I had just left an exhausting year of college and I was the only woman on the crew.
A good three-quarters of them didn’t want me, or any woman, there. The sooner I dropped out, the happier they would be.
But by the fourth week, I was doing 55 pushups at a time and running four to five miles in a line of 19 men, throwing a soccer ball over my head to the man behind me during non fire days.
Drop any one of the one-two-or-three balls (the number of balls depended on what mood Jim Cook, Arrowhead’s superintendent, was in that morning) on these dreaded “Indian Runs” and the whole crew plunged to the ground to do 25 pushups, then got up and continued to run.
I never dropped the ball.
We shot over to Hawaii one week and fought impossible fires on volcanic slopes where strange trees burned like torches from the inside out and the black mountains were covered with filaments of spun glass called “Pele’s hair.”
We flew to Canada another month and fought fire in a cloud-shrouded rainforest.
Every morning the big helicopter “birds” would come from over the river and pick us up and fly us from fire camp across a teal-blue river to the fire site; the place was so remote there were no bridges.
I rode in a hundred different kinds of aircraft; helicopters that swayed, shook, and rattled; old World War II biplanes; and giant bomber planes that the Forest Service used to carry firefighters and fire retardant instead of bombs.
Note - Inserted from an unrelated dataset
Computed values

We ran DFT (r2SCAN) on monoclinic Li2Ba2CeS5 in C2/m and found that its field gradient Vzz (Li) is 0.097 ×10²¹ V/m², its field gradient's asymmetry (Li) is 0.61, its quadrupole coupling size (Li) is 0.093 MHz, its highest NQR line (Li) is 0.050 MHz, its field gradient Vzz (Ba) is 7.60 ×10²¹ V/m² and its field gradient's asymmetry (Ba) is 0.48.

I looked down at the silver rivers and snow-shot mountains and the deep, dark valleys and I didn’t look back.
After they dropped us off on some godforsaken mountaintop for a three-week “spike out,” we would get up on a Tuesday morning and not sleep again until Friday night.
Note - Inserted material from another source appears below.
First-principles data

When CaPtRh2O6 [C2/m] is calculated with r²SCAN, the calculated energy band gap is 1.68 eV. When laurionite-type barium hydroxide iodide is calculated with G0W0 with spin-orbit coupling, the calculated energy band gap is 6.17 eV. We ran HSE06 on CsAuSe2 [C2/c, #15] and found that its calculated energy band gap is 1.61 eV. When Zr5Ti9S28 [P2/m, #10] is calculated with HSE06, the calculated energy band gap is 0.97 eV. We ran HSE06 on cubic perovskite TlCaF3 and found that its calculated energy band gap is 5.79 eV. We ran HSE06 on Rb2KBiBr6 [Fm-3m, #225] and found that its calculated energy band gap is 4.29 eV. When PbSiO4 [I4_1/amd, #141] is calculated with HSE06, the calculated energy band gap is 2.10 eV. We ran r²SCAN on KTlSe [Pnma] and found that its calculated energy band gap is 0.72 eV. When LaOsSi [P2_13, #198] is calculated with r²SCAN, the calculated energy band gap is 0.00 eV. We ran r²SCAN on Zr3Mo3BP2 [P-62m, #189] and found that its calculated energy band gap is 0.00 eV. We ran HSE06 on BaCuScTe3 [Cmcm, #63] and found that its calculated energy band gap is 0.86 eV. We ran HSE06 on Rb2CaSiO4 [I-4, #82] and found that its calculated energy band gap is 5.11 eV. When lead sulphide (PbS) [C2/m, #12] is calculated with G0W0 with spin-orbit coupling, the calculated energy band gap is 1.02 eV. In experiments on PbS (Fm-3m), the band gap is 0.41 eV (powder, diffuse reflectance). We ran DD-RSH-CAM with spin-orbit coupling on Na5Br4Cl [R-3m, #166] and found that its calculated energy band gap is 7.32 eV. We ran r²SCAN on Rb3ZrF7 [P4/mbm, #127] and found that its calculated energy band gap is 5.57 eV. When CsHgSb [P2_13, #198] is calculated with PBEsol, the calculated energy band gap is 0.34 eV. We ran HSE06 on NaSn(SO4)F [P-1] and found that its calculated energy band gap is 4.67 eV. We ran r2SCAN+rVV10 on PdTe3Se2 [P-3m1, #164] and found that its calculated energy band gap is 0.00 eV. We ran DD-r2SCANH with spin-orbit coupling on Na2CdGeS4 [I-4, #82] and found that its calculated energy band gap is 4.30 eV. We ran HSE06 on Zn2ZrO4 [R-3m, #166] and found that its calculated energy band gap is 4.16 eV. When Na4BaTe2 [P21/m] is calculated with r2SCAN+rVV10, the calculated energy band gap is 0.00 eV. We ran HSE06 on MnAs2 [I2_12_12_1, #24] and found that its calculated energy band gap is 1.09 eV. When cadmium(II) telluride (CdTe) is calculated with HSE06, the calculated energy band gap is 1.57 eV. Measurements on it find a band gap of 1.45 eV (bulk). When Cu2CoRhO4 [C2/m, #12] is calculated with PBEsol, the calculated energy band gap is 0.43 eV.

We cut fire line for 24 hours at a time, then fell asleep like old dogs on the short rest breaks, heads cradled on our water bottles.
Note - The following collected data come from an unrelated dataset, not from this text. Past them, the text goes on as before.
First-principles data

HSE predicts that the (100) surface of La6ZnIn [I4/mmm] (10.6 Å film) has a calculated E_gap of 0.00 eV.

OFR2 gives a neutral Au vacancy in Ni2AuInSb [P3m1] (45-atom cell, from the pure elements) (remark: doubtful: it includes the strain energy of another functional's geometry) a defect formation enthalpy ΔHf of 0.79 eV.

GGA-PBEsol predicts that a (010) thin film of Al5 Fe6 Mn1 (~12 Å thick ({110} of the parent cubic lattice), outermost Al replaced by Ga) has an average DOS within approximately ±0.2 eV of the Fermi level of 1.088 states/eV per atom, a spin polarisation in the vicinity of the Fermi level of -17.13 % and a largest on-site spin moment of 1.982 Bohr magnetons.

r²SCAN predicts that Pd5 Pt1 Si1 Y2 [Cm] has a mean atomic volume of 17.5 Å^3/atom.

HISS+SOC predicts that Ge1 Ir2 La1 P1 (100) [P4/nmm] (6.2 Å slab) has a calculated E_gap of 0.00 eV.

MACE-MPA-0 (machine-learned potential) gives a neutral N interstitial in Hf3Zr2CN4 [C2/m] (30-atom cell, from the pure elements) (remark: doubtful) a defect formation enthalpy ΔHf of 1.84 eV.

PET-MAD-S 1.6 (machine-learned potential) gives the (11-20) surface of Pb4SnSe4Te [R-3m] (4.3 Å film) a surface energy σ of 0.20 J m-2.

r²SCAN gives Lu1 Rh1 Sn1 (10-10) [P-62m] (6.5 Å slab) a surface energy σ of 1.52 J m-2.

We didn’t trust anyone except each other and Cook. It tied us together like the proverbial band of brothers, except I wasn’t a brother.
I didn’t see home for months and I made more money in five months than I had in the previous five years.
I never, ever, thought of going back to being a nanny.
I put on the shake-and-bake every day. I wore it every moment and was tested and re-tested on the two-minute rule.
I rued its weight and bulk and I took comfort in it at the same time.
But I knew, like we all knew after being the first line of defense against almost every kind of wildfire imaginable, that if I had to use it, I was likely going to die, and die in a particularly horrific manner: burned alive if the smoke inhalation or superheated air didn’t mercifully kill me first.
I had watched one of my brothers (on another fire crew) almost do so after the crew carrier on which he was riding ran into a wall of flame after a poorly trained boss made a bad decision.
The lack of oxygen cut the engine and he had to flee the truck. His ears burned half off and his helmet melted to his hair.
Today, he carries the scars on his legs and arms like a brand, and his ears are like a child’s: small and pink and delicate.
I also knew there were only 800 of us then—800 men and a few women who would do this insane and miraculous thing we did every day.
I would be lying if I said that didn’t mean something to me, to us, if I said it didn’t mean a lot.
Mostly though, I knew we would rather take the chance of dying in a shake-and-bake than miss the trees flaming in the icy mornings, the fiery embers scattered in the night like stars, and the roar of the big birds coming to pick us up and take us home.